This post may contain affiliate links, which help to keep Discerning Cyclist rolling. Learn more.
November 2016 was a landmark month for Copenhagen. For the first time since records began, more bicycles journeys were recorded than cars journeys.
During the month, 265,700 bicycles were recorded daily, compared to 252,600 cars.
This statistic is all the more impressive when you consider that Copenhagen has seen a 68% increase in cycling in just 20 years. Plus, when figures where first recorded in 1970, they showed 351,133 cars to just 100,071 bikes.
This means Copenhagen now joins Amsterdam as a city that officially favours two wheels to four, with the Dutch capital hitting the same tipping point way back in 1995. Momentum has stayed heavily on the side of people on bikes in Amsterdam too, with bicycle rides now outweighing car journeys 53% to 24%.
But Copenhagen and Amsterdam have always been cycling cities blessed with amazing infrastructure, right? Well, no. Not really.
While riding bicycles remained relatively popular throughout the 20th century in Denmark’s biggest city, the major driving force (excuse the pun) behind Copenhagen’s thriving cycling scene came from a bold political vision and hefty investment.

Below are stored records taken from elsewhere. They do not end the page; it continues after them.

H -0.008 -10.598 11.432
H 3.663 -10.598 11.432
H 7.334 -10.598 11.432
H -1.844 -7.419 11.432
H 1.827 -7.419 11.432
H 5.498 -7.419 11.432
H 9.169 -7.419 11.432
H -0.008 -4.24 11.432
H 3.663 -4.24 11.432
H 7.334 -4.24 11.432
H 1.827 -1.061 11.432
H -1.828 -11.657 12.918
H 5.511 -11.652 12.906
H -3.677 -8.474 12.928
H 0.013 -8.472 12.938
H 3.672 -8.48 12.92
H 7.341 -8.468 12.945
H -1.834 -5.323 12.918
H 1.836 -5.303 12.936
H 5.515 -5.295 12.928
H 9.156 -5.317 12.929
H 0.008 -2.112 12.919
H 1.818 -11.649 12.958
Y 5.445 -13.753 13.645
Y 7.371 -10.628 13.625
Y -3.647 -10.604 13.657
Y -0.033 -10.565 13.7
Y 3.689 -10.606 13.665
Y -1.807 -7.434 13.668
Y 1.861 -7.421 13.697
Y 5.469 -7.385 13.67
Y 9.206 -7.43 13.677
Y -0.034 -4.234 13.657
Y 3.694 -4.247 13.665
Y 7.347 -4.246 13.689
H 5.541 -9.525 14.337
H -3.67 -6.38 14.332
H 1.836 -3.204 14.325
H 0.016 -12.692 14.445
H -5.499 -9.527 14.375
H 0.006 -6.351 14.424
H 3.631 -12.71 14.471
H 1.838 -9.553 14.462
H -1.827 -9.527 14.506
H 7.343 -6.364 14.459
H 3.673 -6.347 14.473
H -1.831 -3.183 14.481
H -3.659 -8.465 15.693
H 5.389 -13.759 15.91
H 7.443 -10.662 15.88
H 3.729 -10.623 15.907
H 7.429 -8.439 15.853
H 3.708 -4.262 15.944
H -0.089 -4.212 15.911
H 1.863 -1.117 15.882
H -0.069 -10.474 15.976
H -1.793 -7.381 15.956
H 1.851 -7.437 15.972
H 5.451 -7.369 15.994
H 9.273 -7.375 15.961
H 7.311 -4.246 15.968
Y 7.272 -12.741 16.483
Y 5.632 -9.569 16.478
Y 1.81 -3.253 16.466
Y -0.052 -12.595 16.638
Y -5.423 -9.528 16.56
Y 1.883 -9.564 16.68
Y 7.335 -6.378 16.671
Y -0.032 -6.283 16.66
Y 3.669 -12.731 16.8
Y 3.64 -6.367 16.803
Y -1.782 -3.119 16.831
Y -1.895 -9.465 16.89
H 1.832 -11.649 16.965
H 1.831 -5.311 17.008
H 9.228 -5.431 17.433
H -2.068 -5.318 17.392
H 5.521 -11.506 17.542
H 3.862 -8.928 17.558
H 0.151 -8.304 17.569
H 5.51 -5.11 17.565
H 0.263 -2.017 17.59
H 3.146 -2.048 17.599
Ge -3.968 -8.241 18.919
Ge 7.543 -8.549 19.045
Ge -0.444 -10.617 19.371
Ge 0.219 -4.684 19.356
Y -2.691 -5.486 19.504
Y 1.802 -1.812 19.452
Ge 2.921 -12.617 19.599
Y 4.485 -9.818 19.552
Y 0.884 -7.748 19.638
Y 9.242 -6.052 19.565
Ge 3.794 -6.797 19.675
Y 5.516 -4.264 19.685
Ge 6.653 -10.453 21.439
Y -2.154 -8.813 21.352
Y -1.292 -2.931 21.398
Ge 3.98 -2.428 21.366
Y 5.263 -13.052 21.458
Y 1.547 -10.878 21.543
Ge 3.022 -8.276 21.536
Y 6.16 -7.232 21.478
Ge -0.637 -6.092 21.451
Y 2.407 -5.003 21.515
Ge 7.666 -4.6 21.528
Ge 0.268 -0.395 21.456
Ge -0.744 -10.517 23.413
Ge 7.556 -8.971 23.407
Ge -4.331 -8.432 23.401
Ge 0.157 -4.65 23.443
Ge 3.014 -12.668 23.468
Ge 3.887 -6.802 23.475
Y 1.791 -1.911 23.542
Y 4.599 -9.911 23.56
Y 0.86 -7.733 23.576
Y 9.204 -6.209 23.569
Y -2.814 -5.642 23.552
Y 5.482 -4.035 23.561
Ge 5.456 -12.582 24.919
Ge 1.785 -10.463 24.919
Ge -1.886 -8.343 24.919
Ge 6.373 -6.753 24.919
Ge 2.702 -4.634 24.919
Ge -0.969 -2.515 24.919
Y 2.698 -13.093 26.292
Y -0.973 -10.973 26.292
Y 7.287 -9.384 26.292
Y -4.644 -8.854 26.292
Y 3.616 -7.264 26.292
Y -0.055 -5.145 26.292
Ge 4.301 -10.336 26.425
Ge 0.63 -8.216 26.425
Ge 8.89 -6.627 26.425
Ge -3.041 -6.097 26.425
Ge 5.219 -4.507 26.425
Ge 1.548 -2.388 26.425
Y 5.728 -12.097 28.308
Y 2.057 -9.978 28.308
Y -1.614 -7.859 28.308
Y 6.646 -6.269 28.308
Y 2.975 -4.15 28.308
Y -0.696 -2.03 28.308
Ge 4.252 -14.646 28.436
Ge 0.581 -12.527 28.436
Ge -3.09 -10.408 28.436
Ge 5.17 -8.818 28.436
Ge 1.499 -6.699 28.436
Ge -2.172 -4.579 28.436
Ge 4.29 -10.342 30.312
Ge 0.619 -8.223 30.312
Ge 8.879 -6.633 30.312
Ge -3.052 -6.103 30.312
Ge 5.208 -4.513 30.312
Ge 1.537 -2.394 30.312
Y 2.725 -13.052 30.48
Y -0.946 -10.932 30.48
Y 7.314 -9.343 30.48
Y -4.617 -8.813 30.48
Y 3.643 -7.223 30.48
Y -0.028 -5.104 30.48
Ge 5.796 -11.969 31.59
Ge 2.125 -9.85 31.59
Ge -1.546 -7.73 31.59
Ge 6.714 -6.141 31.59
Ge 3.043 -4.021 31.59
Ge -0.628 -1.902 31.59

Since 2005, £115 million has been invested in cycling infrastructure in Copenhagen. These funds saw cycling lanes added, improved and widened, as well as new bike and pedestrian-only bridges being opened to help navigated the city better. Former lord mayor, Ritt Bjerregaard (now head of the Danish Cycling Federation), played a key part in this vision.
And Copenhagen certainly aren’t resting on their laurels. Current mayor of technical and environmental affairs, Morton Kabell, hopes to see “the central core of town between Nørreport, City Hall and Kongens Nytorv becoming car-free within a decade.”
“People see that the fastest way to get around town is on a bicycle.”
Having had the luck of spending a fair bit of time in Copenhagen over the last couple of years, I must say cycling in the city is an absolute pleasure. It’s simple and organised. It feels completely safe. And bicycles are constantly zipping around, even in the harshest of winter conditions.
So, with Mayor of London, Sadiq Khan pledging to spend £770 million on cycling infrastructure in the British capital over the next five years, is it possible that cyclists could outnumber car users in a couple of decades in London too?